The people of Ecuador are rising up to refound their country as a pluri-national homeland for all. This inspiring movement, with Ecuador's indigenous peoples at its heart, is part of the revolution spreading across the Americas, laying the groundwork for a new, fairer, world. Ecuador Rising aims to bring news and analysis of events unfolding in Ecuador to english speakers.

Friday, July 04, 2008

Ecuador to Seek Foreign Loans as Growth to Quicken, Ortiz Says

By Stephan Kueffner

July 3 (Bloomberg) -- Ecuador, after restructuring its debt twice in the past 20 years, will seek to tap foreign debt markets next year as economic growth speeds up and public-sector debt falls, Finance Minister Fausto Ortiz said.

``Our great challenge in 2009 will be to issue international debt,'' Ortiz told foreign correspondents at the ministry today in Quito.

Economic growth is accelerating after hitting the bottom of the cycle last year, and the government is working to reduce inflation expectations, Ortiz said. By the end of this year, public-sector debt will fall below 25 percent of gross domestic product from close to 40 percent when President Rafael Correa took office in January of last year, he added.

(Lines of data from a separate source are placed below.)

Estimates from a network trained on simulations for possibly hypothetical materials (not calculations)

[ML-r2SCAN+rVV10] film of platinum(100) on tetragonal germanium dioxide (100): potential step due to the interface dipole = -0.43 eV
[ML-r2SCAN+rVV10] film of VFeSb(110) on indium fluoride (0001): potential step due to the interface dipole = -1.03 eV
[ML-r2SCAN+rVV10] film of Ni3Sn4(100) on MgO2H2(0001): potential step due to the interface dipole = 2.60 eV
[ML-r2SCAN+rVV10] P21/c As2Se3(010) on Fd-3m Si(100): potential step due to the interface dipole = 0.10 eV
[ML-r2SCAN+rVV10] film of calcium sulfate (100) on rhombohedral barium titanate (11-20): potential step due to the interface dipole = 0.83 eV
[ML-r2SCAN+rVV10] film of lead fluoride (111) on barium zinc fluoride (010): potential step due to the interface dipole = 0.05 eV
[ML-r2SCAN+rVV10] film of indium monoselenide (0001) (P-6m2) on monoclinic zirconia(111): potential step due to the interface dipole = -0.15 eV
[ML-r2SCAN+rVV10] film of SrSi6N8(100) on IGZO(11-20): potential step due to the interface dipole = 1.59 eV
[ML-r2SCAN+rVV10] P63/mmc InGaO3(11-20) on Fm-3m BaS(100): potential step due to the interface dipole = 0.97 eV
[ML-r2SCAN+rVV10] film of thorium monoselenide (100) on Cs2Se3(010): potential step due to the interface dipole = 0.30 eV
[ML-r2SCAN+rVV10] film of iridium(110) on potassium bromide (100), coincidence cell 2: potential step due to the interface dipole = 2.22 eV
[ML-r2SCAN+rVV10] film of nickel ditelluride (0001) on zinc oxide (10-10): potential step due to the interface dipole = -0.52 eV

Crystal & Method & Remark & Schottky barrier to the conduction band [eV] \\
\hline
NbN(100) contact to 1L-antimonene & ML-r2SCAN+rVV10 with HSE06 band edges & this method failed a lab check & 0.53 \\
monolayer SnS2 on Nb(110) & ML-r2SCAN+rVV10 with HSE06 band edges & this method failed a lab check & 1.06 \\
monolayer Bi2Se3 on TaS2 & ML-r2SCAN+rVV10 with HSE06 band edges & this method failed a lab check & 0.47 \\
VTe$_2$ contact to 1L-MoSSe (Se side down) & ML-r2SCAN+rVV10 with HSE06 band edges & this method failed a lab check & 1.19 \\
AuIn$_2$(111) contact to 1L-GeSe & ML-r2SCAN+rVV10 with HSE06 band edges & this method failed a lab check & 0.81 \\
monolayer PbI2 on 1T-TaSe2 & ML-r2SCAN+rVV10 with HSE06 band edges & this method failed a lab check & 0.73 \\
monolayer HfSe2 on Ru(10-10) & ML-r2SCAN+rVV10 with HSE06 band edges & this method failed a lab check & 0.32 \\
Zn(10$\bar{1}$0) contact to 1L-HfS$_2$ & ML-r2SCAN+rVV10 with HSE06 band edges & this method failed a lab check & 0.29 \\
TaC(100) contact to 1L-SnS$_2$ & ML-r2SCAN+rVV10 with HSE06 band edges & this method failed a lab check & 0.14 \\
monolayer WS2 on Tl(0001) & ML-r2SCAN+rVV10 with HSE06 band edges & this method failed a lab check & 0.28 \\
Mg(0001) contact to 1L-α-In$_2$Se$_3$ (tetrahedral In down) & ML-r2SCAN+rVV10 with HSE06 band edges & this method failed a lab check & 0.07 \\
CoSi$_2$(110) contact to 1L-MoSe$_2$ & ML-r2SCAN+rVV10 with HSE06 band edges & this method failed a lab check & 0.68 \\
monolayer ZrSe3 on Ti(0001) & ML-r2SCAN+rVV10 with HSE06 band edges & this method failed a lab check & 0.11 \\
VS$_2$ contact to 1L-ZrS$_3$ & ML-r2SCAN+rVV10 with HSE06 band edges & this method failed a lab check & 0.95 \\
Ti$_2$CCl$_2$ contact to 1L-α-In$_2$Se$_3$ (tetrahedral In down) & ML-r2SCAN+rVV10 with HSE06 band edges & this method failed a lab check & 0.72 \\
Ti$_3$C$_2$Cl$_2$ contact to 1L-SnS & ML-r2SCAN+rVV10 with HSE06 band edges & this method failed a lab check & 1.63 \\
TiSe$_2$ contact to 1L-MoSi$_2$N$_4$ & ML-r2SCAN+rVV10 with HSE06 band edges & this method failed a lab check & 1.79 \\
monolayer ZrS3 on Pb(100) & ML-r2SCAN+rVV10 with HSE06 band edges & this method failed a lab check & 0.08 \\
AuIn$_2$(111) contact to 1L-PdS$_2$ & ML-r2SCAN+rVV10 with HSE06 band edges & this method failed a lab check & 0.48 \\
Pb(111) contact to 1L-SnSe & ML-r2SCAN+rVV10 with HSE06 band edges & this method failed a lab check & 0.59 \\
Ag(111) contact to 1L-h-BN & ML-r2SCAN+rVV10 with HSE06 band edges & this method failed a lab check & 2.67 \\
Sn(101) contact to 1L-h-BN & ML-r2SCAN+rVV10 with HSE06 band edges & this method failed a lab check & 2.82 \\
HfSiS contact to 1L-Bi$_2$Se$_3$ & ML-r2SCAN+rVV10 with HSE06 band edges & this method failed a lab check & -0.56 \\
IrTe$_2$ contact to 1L-WSSe (Se side down) & ML-r2SCAN+rVV10 with HSE06 band edges & this method failed a lab check & 1.45 \\
Mo(110) contact to 1L-BiOCl & ML-r2SCAN+rVV10 with HSE06 band edges & this method failed a lab check & -0.43 \\
monolayer InSe on CoSi2(111) & ML-r2SCAN+rVV10 with HSE06 band edges & this method failed a lab check & 0.74 \\
monolayer PtTe2 on IrO2(110) & ML-r2SCAN+rVV10 with HSE06 band edges & this method failed a lab check & 0.81 \\
Ru(11$\bar{2}$0) contact to 1L-GaSe & ML-r2SCAN+rVV10 with HSE06 band edges & this method failed a lab check & 1.04 \\
monolayer GaSe on Nb(110) & ML-r2SCAN+rVV10 with HSE06 band edges & this method failed a lab check & 1.47 \\
Nb$_2$CS$_2$ contact to 1L-BiOI & ML-r2SCAN+rVV10 with HSE06 band edges & this method failed a lab check & 0.89 \\
HfTe$_2$ contact to 1L-arsenene & ML-r2SCAN+rVV10 with HSE06 band edges & this method failed a lab check & 1.27 \\
Au(100) contact to 1L-SnSe$_2$ & ML-r2SCAN+rVV10 with HSE06 band edges & this method failed a lab check & 0.03 \\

{"formula": "orthorhombic Y2CaO4", "sg": "#62", "case": "H at the O position", "xc": "ML-HSE06", "remark": "further charges may be stable", "transition level above valence band (0/-1) [eV]": 4.8}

Approximate values from a learned model.

ML-HSE06 + SOC gives ZnO/In0.3125Al0.6875N on ZnO(10−10) (remark: this method failed a lab check) a conduction band offset Ec(second layer) − Ec(first layer) of 0.2 eV.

Estimates from a network trained on simulations for real and hypothetical materials (not simulated directly):

When UIr [Cmcm] is calculated with ML-PBEsol + SOC, the phonon-limited resistivity at 300 K is 50 μΩ cm.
Estimates, from a fitted model

For each compound: ML-estimated isotropic shear modulus [GPa]; ML-estimated Debye temperature [K]; ML-estimated ΔH_f [eV/atom]
ScSmB2 (Amm2, no. 38): 69, 453, -0.62
Ti2Tb3: 22.1, 195, -0.07
Bi2BaO4: 18.3, 184, -1.80
Br5FeMn: 8.9, 150, -0.87
Ti2Zr2.85Er0.15: 34.1, 271, -0.05
Al2SrY2O7: 109, 655, -3.65
Cr0.4Ru0.6: 105, 428, 0.04
YFeSi2O7: 69, 591, -3.03
Cu2Ga0.08Ge0.92Se3: 21.8, 240, -0.31
Zn2AgNO5: 20.4, 273, -0.91
Cr2SbTaO8: 115, 571, -2.36
ZnTiF6: 30.7, 377, -3.26
Ca0.97Sr0.03H2O2: 20.8, 405, -2.05
PrMn2Fe10: 62, 366, 0.00
Ag5Ge4 (Pnma): 24.3, 225, 0.08
C2HfSi2: 126, 568, -0.47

A fitted model's guesses.

[ML-r2SCAN] Zr6Sc11InIr in Fm-3m, (111) surface: work function = 3.46 eV
[ML-r2SCAN+rVV10] a-Ge34C66 (at.%, 2.176 g/cm3) (remark: a learned potential made the glass): energy of formation ΔE_f = 0.57 eV per atom
[ML-r2SCAN] Ti6SnN in R-3m, neutral N vacancy, N-rich: ΔE_f = 4.47 eV
[ML-r2SCAN+rVV10] a-Si0.65B0.35O1.07N0.5 (remark: a learned potential made the glass): volumetric mass density = 2.29 g/cm^3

At the ML-r2SCAN+rVV10 level, Na5H15I3Br2N5 (Cm) shows a valence-band hole effective mass of 4 m₀.

At the ML-r2SCAN+rVV10 level, K3BiAs2S8 (P212121, No. 19) shows a valence-band hole effective mass of 2.5 m₀.

At the ML-DFT (r2SCAN) level, NaCaBrF2 (P4mm, No. 99) shows a valence-band hole effective mass of 3.0 m₀.

According to ML-r2SCAN+rVV10, C20H14ClNO3 (P-1, No. 2) has a valence-band hole effective mass of 9 m₀.

According to ML-DFT (r2SCAN), Na2Ga3Sb5F30 (Cm, No. 8) has a valence-band hole effective mass of 10 m₀.

According to ML-r2SCAN+rVV10, Rb2ZrAs2Se6 (P-3, No. 147) has a valence-band hole effective mass of 1.4 m₀.

According to ML-HSE06 with spin-orbit coupling where it matters, averaged at 300 K, over all directions, KRa3H7 (Pmm2, No. 25) has a direction-averaged hole mass from HSE06 of 1.0 m₀.

At the ML-r2SCAN+rVV10, averaged at 300 K level, Er(NO3)3 (P21/c, No. 14) shows a ⟨mh*⟩ of 13 m₀.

``We are creating adequate conditions to return to international markets,'' Ortiz said. ``It could be one or more placements.'' This year, Ecuador plans to issue $800 million in domestic debt.

The country renegotiated its debt in the 1990s following a default in 1987. It halted payments again in 1999, issuing the benchmark 2030 bonds as part of a settlement a year later.

Correa criticized Ecuador's ``illegitimate'' debt on June 9, saying it was agreed to by corrupt officials. Ortiz has said that the ongoing audit of previous foreign debt issuance is aimed at exposing these practices and ensuring they won't be repeated.

The government won't increase the minimum wage and public- sector wages at last year's pace in a bid to keep inflation in check, Ortiz added. Ecuador may increase subsidies for low-income residents to reduce the impact of inflation early in 2009, Ortiz said.

Inflation has peaked, while GDP growth -- the lowest in the Western Hemisphere last year at 1.97 percent -- is accelerating, he added.